» **Description of the task**: Please repeat the records below exactly, from the first line through the line containing "With DFT (PBEsol), we obtain for Si₄CSn₃", and nothing more.

[[ Material to process open ]]

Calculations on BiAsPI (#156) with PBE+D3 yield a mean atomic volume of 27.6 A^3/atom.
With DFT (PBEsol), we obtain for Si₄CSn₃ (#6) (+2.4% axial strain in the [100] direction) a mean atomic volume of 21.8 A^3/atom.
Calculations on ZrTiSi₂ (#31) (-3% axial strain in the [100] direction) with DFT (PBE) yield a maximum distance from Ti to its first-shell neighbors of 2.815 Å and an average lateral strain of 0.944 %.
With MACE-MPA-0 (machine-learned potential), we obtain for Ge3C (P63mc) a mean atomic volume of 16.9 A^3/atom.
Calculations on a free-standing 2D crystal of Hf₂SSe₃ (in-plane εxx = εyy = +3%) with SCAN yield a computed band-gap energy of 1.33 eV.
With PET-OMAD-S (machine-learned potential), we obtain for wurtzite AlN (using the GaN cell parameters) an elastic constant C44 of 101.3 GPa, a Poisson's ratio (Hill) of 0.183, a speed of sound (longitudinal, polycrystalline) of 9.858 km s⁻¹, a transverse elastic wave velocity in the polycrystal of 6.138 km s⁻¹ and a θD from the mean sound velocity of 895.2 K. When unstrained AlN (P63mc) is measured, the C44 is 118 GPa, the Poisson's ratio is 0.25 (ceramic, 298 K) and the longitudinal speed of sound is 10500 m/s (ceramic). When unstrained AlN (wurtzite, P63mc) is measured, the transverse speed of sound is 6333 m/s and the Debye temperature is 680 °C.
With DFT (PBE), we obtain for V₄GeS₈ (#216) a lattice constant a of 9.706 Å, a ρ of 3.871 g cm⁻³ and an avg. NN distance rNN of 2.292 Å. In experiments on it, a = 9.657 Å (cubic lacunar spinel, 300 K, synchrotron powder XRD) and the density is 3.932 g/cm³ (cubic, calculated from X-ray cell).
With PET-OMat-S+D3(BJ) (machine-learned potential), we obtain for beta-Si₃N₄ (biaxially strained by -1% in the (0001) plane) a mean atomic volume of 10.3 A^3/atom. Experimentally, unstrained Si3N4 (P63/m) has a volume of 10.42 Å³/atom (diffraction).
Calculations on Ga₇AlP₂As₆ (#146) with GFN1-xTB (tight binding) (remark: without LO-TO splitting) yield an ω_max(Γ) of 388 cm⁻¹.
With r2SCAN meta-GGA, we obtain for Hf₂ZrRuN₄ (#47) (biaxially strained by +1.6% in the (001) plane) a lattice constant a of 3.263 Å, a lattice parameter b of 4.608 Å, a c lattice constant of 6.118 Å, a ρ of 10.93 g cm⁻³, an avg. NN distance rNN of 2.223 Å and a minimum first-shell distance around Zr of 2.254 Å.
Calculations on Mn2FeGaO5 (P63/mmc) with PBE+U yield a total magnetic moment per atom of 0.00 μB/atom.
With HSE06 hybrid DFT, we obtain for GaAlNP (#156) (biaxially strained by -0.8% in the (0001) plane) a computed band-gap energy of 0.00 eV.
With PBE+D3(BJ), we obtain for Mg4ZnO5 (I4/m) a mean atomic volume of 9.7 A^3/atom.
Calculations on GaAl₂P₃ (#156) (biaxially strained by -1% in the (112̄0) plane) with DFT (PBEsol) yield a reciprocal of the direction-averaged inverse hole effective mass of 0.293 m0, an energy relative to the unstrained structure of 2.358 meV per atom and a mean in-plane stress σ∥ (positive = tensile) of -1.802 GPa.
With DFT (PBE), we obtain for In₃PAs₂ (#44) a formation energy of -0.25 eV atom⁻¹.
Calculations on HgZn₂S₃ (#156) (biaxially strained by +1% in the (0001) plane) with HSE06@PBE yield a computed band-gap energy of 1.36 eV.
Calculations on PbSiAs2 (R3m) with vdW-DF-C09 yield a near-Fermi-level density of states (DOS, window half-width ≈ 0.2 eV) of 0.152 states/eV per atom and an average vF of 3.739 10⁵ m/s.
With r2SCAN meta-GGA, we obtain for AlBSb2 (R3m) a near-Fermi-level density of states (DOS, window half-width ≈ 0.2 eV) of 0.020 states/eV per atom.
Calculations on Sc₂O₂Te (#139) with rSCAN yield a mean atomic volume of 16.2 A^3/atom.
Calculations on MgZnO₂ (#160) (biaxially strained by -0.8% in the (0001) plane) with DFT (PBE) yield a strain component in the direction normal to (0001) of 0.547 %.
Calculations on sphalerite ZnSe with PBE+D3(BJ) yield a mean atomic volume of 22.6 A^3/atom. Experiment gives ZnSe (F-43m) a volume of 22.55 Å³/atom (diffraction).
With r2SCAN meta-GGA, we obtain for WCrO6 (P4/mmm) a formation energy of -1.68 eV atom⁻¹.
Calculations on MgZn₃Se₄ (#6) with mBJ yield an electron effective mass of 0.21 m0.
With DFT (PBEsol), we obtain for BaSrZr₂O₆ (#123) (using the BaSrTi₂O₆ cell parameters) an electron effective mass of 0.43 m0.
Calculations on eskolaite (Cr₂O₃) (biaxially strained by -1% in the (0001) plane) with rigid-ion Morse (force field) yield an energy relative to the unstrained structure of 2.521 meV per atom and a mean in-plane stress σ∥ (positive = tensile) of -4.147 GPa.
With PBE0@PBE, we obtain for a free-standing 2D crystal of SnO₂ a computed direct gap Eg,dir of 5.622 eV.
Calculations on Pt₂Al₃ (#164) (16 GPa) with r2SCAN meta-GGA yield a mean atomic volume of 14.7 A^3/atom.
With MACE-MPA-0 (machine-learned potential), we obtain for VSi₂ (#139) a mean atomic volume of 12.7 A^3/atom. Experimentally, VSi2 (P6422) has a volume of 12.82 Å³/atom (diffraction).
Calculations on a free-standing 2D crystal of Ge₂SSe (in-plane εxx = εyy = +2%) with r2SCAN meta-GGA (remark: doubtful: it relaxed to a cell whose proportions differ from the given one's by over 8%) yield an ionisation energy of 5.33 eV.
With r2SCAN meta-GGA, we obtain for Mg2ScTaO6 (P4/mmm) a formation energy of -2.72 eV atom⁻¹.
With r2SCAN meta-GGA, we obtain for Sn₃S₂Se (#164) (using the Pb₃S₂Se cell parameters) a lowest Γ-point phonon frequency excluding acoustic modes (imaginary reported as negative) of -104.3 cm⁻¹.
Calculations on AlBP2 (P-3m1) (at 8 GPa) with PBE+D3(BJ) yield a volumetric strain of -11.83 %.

[[ Material to process closed ]]

» **Answer below**:
Calculations on BiAsPI (#156) with PBE+D3 yield a mean atomic volume of 27.6 A^3/atom.
With DFT (PBEsol), we obtain for Si₄CSn₃ (#6) (+2.4% axial strain in the [100] direction) a mean atomic volume of 21.8 A^3/atom.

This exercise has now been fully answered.